Optimal tuning of model predictive controllers for organic Rankine cycle systems recovering waste heat from heavy-duty vehicles

Abstract

The organic Rankine cycle power system is an emerging technology, which is able to recover the waste heat from the diesel engine of heavy-duty trucks and thus increase the overall engine efficiency. One of the major technical challenges for the integration of the organic Rankine cycle unit on-board trucks are the broad and rapid fluctuations of the available waste heat, caused by the unsteady driving conditions of the truck. Model predictive control has shown to be a powerful tool to ensure safe operation and optimal performance of the organic Rankine cycle unit on-board trucks.
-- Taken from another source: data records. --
At the r2SCAN level, the Nb_Ru^{×} defect (8-fold site) in Nb2Ru3Al in P4/mmm (24-atom cell, chemical potentials of the pure elements) shows a formation energy E_f of -0.26 eV.

At the r²SCAN+rVV10 level, Fe2Al(110) surface in I4_1/amd (7.6 Å thick) (remark: doubtful: it includes the strain energy of another functional's geometry) shows an E_surf of 2.51 J m⁻².

At the HISS level, GaAl2As3(010) surface in Pmn2_1 (12.1 Å thick) shows a calculated smallest direct gap of 2.435 eV.

At the HSE06 level, HfCrP in Pnma shows a mean density of states in a window of roughly ±0.4 eV centred on EF of 0.317 states/eV per atom, a spin polarisation in the vicinity of the Fermi level of -35.90 % and a highest spin moment of any atom of 2.916 μB.

According to r2SCAN, TiMoSi(001) surface in Pnma (8.0 Å thick) has a mean density of states in a window of roughly ±0.2 eV centred on EF of 0.575 states/eV per atom.

At the HSE06 level, Sc substituting for Ca in Ca2Al2O5 in Ima2 (1 in 8) shows an a-axis lattice constant of 14.19 angstrom, a cell parameter along the b axis of 5.413 angstrom, a unit-cell edge length c of 5.253 angstrom, a ⟨dNN⟩ (dopant site, 7-fold coordination) of 2.369 angstrom and an atomic volume change ΔΩ/Ω0 of -0.681 %.

According to vdW-DF, V4Pd(010) surface in Fmmm (8.5 Å thick) (remark: doubtful: it includes the strain energy of another functional's geometry) has an E_surf of 2.11 J m⁻².

According to r²SCAN+SOC, Ta12SnAu3 in Fm-3 has a mean density of states in a window of roughly ±0.4 eV centred on EF of 0.823 states/eV per atom.

According to r2SCAN, CdHg2SeO6 in P-1 has a calculated smallest direct gap of 1.630 eV.

In experiments on undoped Cu2ZnSnSe4 (kesterite), the band gap is 1.0 eV (direct). At the r2SCAN level, the As_Sn defect in stannite Cu2ZnSnSe4 (substitution level 1/5) shows a calculated largest eigenvalue gap in the neighborhood of the Fermi level of 0.392 eV and a calculated ε(lowest unoccupied) − ε(highest occupied) of 0.000 eV.

At the LDA level, TiSi(010) surface in Cmmm (12.4 Å thick) shows a mean density of states in a window of roughly ±0.2 eV centred on EF of 0.716 states/eV per atom.

At the HSEsol level, the C_N defect in Ti4N in Cmmm (substitution level 1/6) shows a mean density of states in a window of roughly ±0.4 eV centred on EF of 0.431 states/eV per atom.

At the r2SCAN level, ZrWSi in Fmmm shows a mean density of states in a window of roughly ±0.4 eV centred on EF of 0.418 states/eV per atom.

According to LDA, the Si_In defect (site 3 of 3) in ordered In0.5Ga0.375Al0.125N in Cmm2 (substitution level 1/8) (remark: doubtful: it includes the strain energy of another functional's geometry) has an energy of substitution of -1.75 eV.

At the rev-vdW-DF2 level, GeSb2S4 in R3m shows an a-axis lattice constant of 3.864 angstrom and a unit-cell edge length c of 37.73 angstrom.

At the HSE12s level, TaMo(100) surface in P4/nmm (6.4 Å thick) (remark: doubtful: it includes the strain energy of another functional's geometry) shows an E_surf of 3.62 J m⁻².

According to HSE06, SrAgZnSi2(100) surface in I-4m2 (6.4 Å thick) has a vacuum work function of 3.78 eV.

According to HSE06, Pb6S5Te in C2/m has a formation enthalpy of -0.53 eV atom⁻¹.

According to PBEsol, FePt3Ga(001) surface in C2/c (8.7 Å thick) has an E_surf of 1.70 J m⁻².

According to BEEF-vdW, an isolated sheet of LaBr2 in R3m (1 layer thick) has a vacuum work function of 4.30 eV.

At the PET-OMat-S (machine-learned potential) level, InGa6PN3Sb3 in Cm shows a formation enthalpy of 0.00 eV atom⁻¹.

As measured, bulk OsP4 (h, triclinic, P-1) has a band gap of 0.6 eV (powder, 450 to 500 K, thermal gap, twice the resistivity activation energy, resistivity vs temperature). According to HSE06, β-OsP4(001) surface (18.7 Å thick) has a calculated bandgap of 1.18 eV.

At the r²SCAN+rVV10 level, SnW3Se8 in P-3m1 (remark: doubtful: the cell and its end members may not have kept one structure) shows a SnSe2–WSe2 mixing energy (P-3m1 endmembers as reference) of 123.1 meV/atom.

According to r²SCAN+rVV10, wurtsalt ZnZrN2(11-20) surface (4.9 Å thick) has an E_vac − E_VBM of 4.32 eV.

ZrHF⁺ formation from gaseous ZrH₂F⁺ by neutral loss of H / ωB97M-V//ωB97X-D3(BJ) (remark: not checked against measurements) / D(0 K) 2.61 eV
ZrCp(NMe2)3 adsorbed on bare AlN(10-10), coverage 0.59 per nm², reacted: split into ZrC9H17N2 (on Al and N) and C2H6N (on Al), 1 Zr-N bond opened / RPBE-D3//r2SCAN+rVV10 (remark: not checked against measurements; other products may be lower) / ΔE_ads, reactive, from the gas phase (exothermic < 0) -4.82 eV
amorphous mixed oxide of indium, gallium and zinc in the atomic proportions 5:1:3, Zn atom (neighbours O at 1.91, 1.98, 1.98 and 1.99 Å; nearest metal In at 2.86 Å), pristine, quenched model 1 / r2SCAN (remark: not checked against measurements; a learned potential made the glass) / Zn 1s binding energy shift in the initial-state approximation, relative to the Zn mean in the pristine film -0.33 eV
bare a-InGaZnO₄, C atom (bonded to H, 2 C and Hf; one of 5 alike) of intact adsorbed HfCp(NMe2)3, at a coverage of 0.86/nm² / r2SCAN+rVV10 (remark: one small patch, and a learned potential made the glass) / C–H bond length 1.08 Å / length of the C–C bond 1.41 Å / C–Hf bond length 2.53 Å / vertical position with respect to the top non-H surface atom prior to adsorption 2.7 Å
SiH₂Cl₂ adsorbed on the Ni/Si-terminated (111) surface of NiSi at an acetylacetonate precoverage of 1.9 nm⁻², 1.54 nm² cell, acac: acetylacetonate / rev-vdW-DF2 (remark: this method missed its lab check on clean surfaces; the clean surface's cell may differ in width; it binds differently on the clean surface) / change in adsorption energy relative to the clean surface (positive = weaker binding) -0.12 eV
oxygen vacancy (V_O) close to the interface between amorphous HfO₂ and amorphous Al₂O₃, 0.5 Å from interface 2 in a-HfO₂, coordinated by 1 Al and 3 Hf / r2SCAN (remark: one site in one model; a metastable level in HSE06; the same calculation in HSE06 missed its lab check) / defect level (+1/0) above EV of a-HfO₂ 2.73 eV / defect level (0/-1) above EV of a-HfO₂ 3.91 eV
(111) surface of silicon with every outermost atom terminated by a single hydrogen atom, etch step (*Si)SiHCl2 + HF(g) → *SiH + SiHCl2F(g) (HF breaking the last Si-Si back bond), cell area 1.15 nm² / RPBE//r2SCAN+rVV10 (remark: r2SCAN+rVV10 missed its lab check on barriers) / reaction barrier measured from the adsorbed initial state 1.57 eV / saddle-point energy relative to the separated-reactant asymptote 1.55 eV / reverse activation energy relative to the adsorbed products 2.81 eV
multilayer MoS₂ (N = 4) in the AbA–CaC–AbA–BaB stacking arrangement, atomic planes listed from the bottom, A/B/C for anions and a/b/c for cations / optB86b-vdW (remark: not checked against measurements) / average electrostatic potential at the atoms of layer 2 relative to those of layer 1 (layers numbered from the bottom) 65.5 mV / average electrostatic potential at the atoms of layer 3 relative to those of layer 2 (layers numbered from the bottom) -58.3 mV / average electrostatic potential at the atoms of layer 4 relative to those of layer 3 (layers numbered from the bottom) -9.2 mV
(101)-oriented α-cristobalite SiO₂ with a single-silanol surface concentration of 4.9 × 10¹⁴ cm⁻², surface O atom (bonded to Si, and to Mo of the adsorbate; 0.3 Å below the adsorbate-free surface's top heavy atom) beside the adsorbed product of the step O-Mo(NtBu)2(NMe2)* → O-MoH(NtBu)2* + MeN=CH2 (earlier: Mo(NtBu)2(NMe2)2 binds at O-H and loses NMe2 as HNMe2), at a coverage of 0.61/nm² / PBEsol ΔSCF on r2SCAN+rVV10 geometries (remark: its lab check passed, but had no case like this; the product may have lower forms) / BE(O 1s) relative to E_vac of the surface prior to adsorption (single-line experimental calibration) 536.59 eV / O 1s CLS relative to the substrate component -1.35 eV
H₂ on CsCl-type RuSi(110) terminated by both Ru and Si / rev-vdW-DF2 (remark: this method missed its lab check) / energy of adsorption (negative = exothermic) -0.35 eV
the gas-phase dissociative electron attachment e⁻ + BHFCl → BHCl⁻ + F / CCSD(T)//ωB97X-D3(BJ) (remark: not checked against measurements) / reaction threshold energy from thermochemistry at 0 K 6.49 eV
O vacancy with added 2 F near the interface of orthorhombic Hf0.5Zr0.5O2(100) on amorphous SiO2, within orthorhombic-phase Hf₀.₅Zr₀.₅O₂ at a distance of 0.3 Å from interface 1 / HISS (remark: one site in one model; the defect moves or rebonds away from this site; the same calculation in HSE06 missed its lab check) / position of the +2/+1 level above the valence-band top of orthorhombic Hf₀.₅Zr₀.₅O₂ 1.67 eV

This paper presents a novel systematic method for the tuning of model predictive controllers based on a multi-objective optimization routine using a fourth-order reduced linear model. The objectives of the optimization are the settling time due to a step change of the exhaust gas mass flow rate and the cumulative controller effort due to measurement noise. The results suggest that a trade-off exists between the two objectives. Among the controller design parameters, the input rate weight has the largest influence on the controller performance. Interestingly, the simplified optimization procedure based on the reduced-order linear model of the organic Rankine cycle unit can provide key information about the controller performance based on a more complex nonlinear model of the organic Rankine cycle unit when subjected to a realistic waste heat profile. The results indicate that the settling time due to a step change of the exhaust gas mass flow rate is a good indicator of the absolute mean square tracking error over the profile, and it should not exceed 15 s for an absolute mean square tracking error below 2 K. On the other hand, the cumulative controller effort due to measurement noise is strongly correlated to the cumulative controller effort over the profile, and it should stay below 0.5 %/s for a cumulative controller effort over the whole profile below 2 %/s. The presented method is a powerful tool to help the control designer to find the optimal design parameters of model predictive controllers in a systematic way, in contrast to the time-consuming, experience-based trial and error methods.